Recent Survey Highlights Risk of "Stealth" Union Organizing Campaigns

Imberman & DeForest, Inc. recently published a survey “Keeping the Workplace Union-Free.” The survey analyzes NLRB election data and offers several “findings” and “lessons” which should be helpful to our readers.  The survey is based not only on NLRB election data but also on interviews Imberman & DeForest conducted with key executives at 285 companies from the five “Great Lakes States” (Illinois, Indiana, Michigan, Ohio and Wisconsin).

The survey highlights two critical findings.  First, smaller companies lose a greater percentage of union elections than do larger ones.  Second, companies, regardless of size, which are subject to “stealth” union election petitions lose “a far higher percentage of their votes than do companies that were aware of pre-petition union organizing efforts.”
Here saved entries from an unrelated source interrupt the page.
Simulation summary

## BeGeAsP (Cc)
DFT (r2SCAN) results
elastic tensor component C$_{44}$: 77.7 GPa
elastic tensor component C$_{55}$: 77.7 GPa
elastic tensor component C$_{66}$: 47.8 GPa
elastic tensor component C$_{15}$: 0.3 GPa
elastic tensor component C$_{25}$: -0.3 GPa
elastic tensor component C$_{35}$: -0.6 GPa

## SrTa$_3$Se$_6$ (P6$_3$/mcm)
r²SCAN+rVV10 results
calculated band gap: 0.00 eV

## CsRbPuBr$_6$ (P-31c)
r²SCAN+rVV10 results
effective density of states in the valence band at 300 K: 2.8e+20 per cm³
spacing between the uppermost valence band and the next one of like spin: 0.02 eV
energy separation between the spin-up and spin-down valence-band maxima: 0.31 eV

## Cs$_2$RbPa$_2$O$_7$ (I4/mmm)
DFT (r2SCAN) results
plasma frequency: 1.56 eV
Fermi-surface rms average of v$_F$: 1.95 ×10⁵ m/s
figure of merit ρ$_{0λ}$: 42.5 ×10⁻¹⁶ Ω m²
ħω_p,min: 0.67 eV
ħω_p (max): 1.85 eV
ρ$_{0λ}$ along the best axis: 30.8 ×10⁻¹⁶ Ω m²

## PdPt2B2 (Cc)
DFT (r2SCAN) results
reflectivity at 450 nm: 48 %
reflectivity at 550 nm: 51 %
reflectivity at 633 nm: 49 %
reflectivity at 650 nm: 49 %

## PdAu$_6$Al$_2$ (C2/m)
DFT (r2SCAN) results
CIELAB lightness: 83
a* (CIELAB colour): 3
CIELAB b* (+ yellow, − blue): 8
metric chroma C*$_{ab}$: 9

## La$_5$AgTe$_8$ (I-4)
r²SCAN+rVV10 shifted to the HSE06 gap results
calculated onset energy in excess of the band gap E$_g$: 0.19 eV
E$_{onset}$ (direct absorption, α = 10/μm): 2.09 eV
direct contribution to the absorption coefficient at 589 nm: 11 per μm
ideal PCE at 0.5 μm absorber thickness (direct transitions only): 25.9 %

## ScVRu2 (Fm-3m)
DFT (r2SCAN) results
3d orbital population per Sc atom (occupied states): 1.9
mean energy of the filled scandium 3d states measured from the Fermi level: -2.89 eV
3d orbital population per V atom (occupied states): 3.7
mean energy of the filled vanadium 3d states measured from the Fermi level: -2.58 eV
4d orbital population per Ru atom (occupied states): 7.4
mean energy of the filled ruthenium 4d states measured from the Fermi level: -2.95 eV

## K2Pt(H2O2)(CN)4 (C2/c)
DFT (r2SCAN) results
elastic tensor component C$_{11}$: 39.7 GPa
elastic tensor component C$_{12}$: 19.8 GPa
elastic tensor component C$_{13}$: 10.3 GPa
elastic tensor component C$_{22}$: 43.8 GPa
elastic tensor component C$_{23}$: 14.4 GPa
elastic tensor component C$_{33}$: 18.7 GPa

## AgAsOF$_4$ (P2$_1$/c)
DFT (r2SCAN) results
closest As–F contact distance: 1.74 angstrom
closest As–O contact distance: 1.81 angstrom
closest Ag–O contact distance: 2.36 angstrom

## C$_{15}$H$_{15}$ClCuN$_3$ (Cmc2$_1$)
r²SCAN+rVV10 shifted to the HSE06 gap results
static refractive index n(0): 1.74
clamped-ion dielectric permittivity ε(∞): 3.03
real part of the complex refractive index at 589 nm: 1.81
zero-frequency electronic birefringence Δn(0): 0.045
Δn(589 nm): 0.022
ν$_d$: 12

## Zr$_3$O (R-3c)
DFT (r2SCAN) results
reflectivity at 450 nm: 50 %
reflectivity at 550 nm: 53 %
reflectivity at 633 nm: 54 %
reflectivity at 650 nm: 53 %

## Ti$_2$CoGe$_2$ (C2/m)
DFT (r2SCAN) results
plasma frequency: 2.67 eV
Fermi-surface rms average of v$_F$: 2.42 ×10⁵ m/s
figure of merit ρ$_{0λ}$: 18.4 ×10⁻¹⁶ Ω m²
ħω_p,min: 2.00 eV
ħω_p (max): 2.96 eV
ρ$_{0λ}$ along the best axis: 14.5 ×10⁻¹⁶ Ω m²

## SrTeS3 (P2_12_12_1)
r²SCAN+rVV10 results
DOS effective mass m$_d$* of the conduction band: 2.1 m_0
N$_C$ (300 K): 7.8e+19 per cm³
energy separation to the next conduction band: 0.00 eV
effective hole mass: 0.91 m_0
effective hole mass for density of states calculations: 1.4 m_0
effective density of states in the valence band at 300 K: 4.3e+19 per cm³

## Gd$_3$Y$_5$O$_{12}$ (P1)
DFT (r2SCAN) results
⟨V$_{Bader}$⟩(Gd): 15.2 Å3
⟨V$_{Bader}$⟩(Y): 13.0 Å3
⟨V$_{Bader}$⟩(O): 16.2 Å3

## Y$_2$Si (Pnma)
DFT (r2SCAN) results
4d orbital population per Y atom (occupied states): 2.1
mean energy of the filled yttrium 4d states measured from the Fermi level: -1.93 eV
3p orbital population per Si atom (occupied states): 3.2
mean energy of the filled silicon 3p states measured from the Fermi level: -2.35 eV

## Tl$_2$CdSnBr$_6$ (R3)
r²SCAN+rVV10 results
closest Cd–Br contact distance: 2.74 angstrom
closest Sn–Br contact distance: 2.91 angstrom
closest Tl–Br contact distance: 3.29 angstrom

## Hf$_2$WAu (P4/mmm)
DFT (r2SCAN) results
hafnium 5d density of states at the Fermi energy per eV per hafnium atom: 0.66
tungsten 5d density of states at the Fermi energy per eV per tungsten atom: 0.81
gold 5d density of states at the Fermi energy per eV per gold atom: 0.13

## ScMg4In5 (P4/mmm)
DFT (r2SCAN) results
magnetic moment per atom: 0.00 Bohr magnetons per atom

## Ca$_5$InGa$_2$ (I4/mcm)
DFT (r2SCAN) results
absolute value of eQV_zz/h at the gallium nucleus: 29.4 MHz
highest-frequency Ga NQR line: 14.9 MHz

## La2Rh4SbAs3 (P-4m2)
DFT (r2SCAN) results
plasma frequency: 3.49 eV
Fermi-surface rms average of v$_F$: 4.13 ×10⁵ m/s
figure of merit ρ$_{0λ}$: 17.7 ×10⁻¹⁶ Ω m²
ħω_p,min: 2.71 eV
ħω_p (max): 3.82 eV
ρ$_{0λ}$ along the best axis: 14.8 ×10⁻¹⁶ Ω m²

## CrVS$_3$ (P2$_1$/m)
DFT (r2SCAN) results
hydrostatic pressure coefficient of the energy gap: 1.4 meV/GPa
calculated change in band gap per unit volumetric strain: -0.09 eV
calculated direct-gap volume deformation potential a$_V$: -0.18 eV
d ln M/d ln V: 0.39
bulk modulus under hydrostatic loading: 69.0 GPa

## C8H14O6 (P21)
r²SCAN+rVV10 results
a-axis hole effective mass: 5.2 m_0
hole mass along the b-axis: 6.6 m_0

## hafnium disulfide (HfS$_2$) (R-3m)
r²SCAN+rVV10 results
hole effective mass in the ab plane: 2.4 m_0
hole effective mass along c: 0.37 m_0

As the report indicates, the survey’s two findings “are critical,” especially in considering the “quickie” election component of the EFCA “compromise.”  The authors state that some of the compromise proposals call for “elections to be held within 5 to 10 days of a union petition.”  The authors argue such a short time frame “eliminates and/or severely restricts management’s ability to inform employees about the negatives of unions…,” making the “results of any such election [] preordained.”

Essentially, the authors argue that if “quickie” elections become law, then every election would become a stealth campaign, which, as we indicated, gives unions a significant advantage.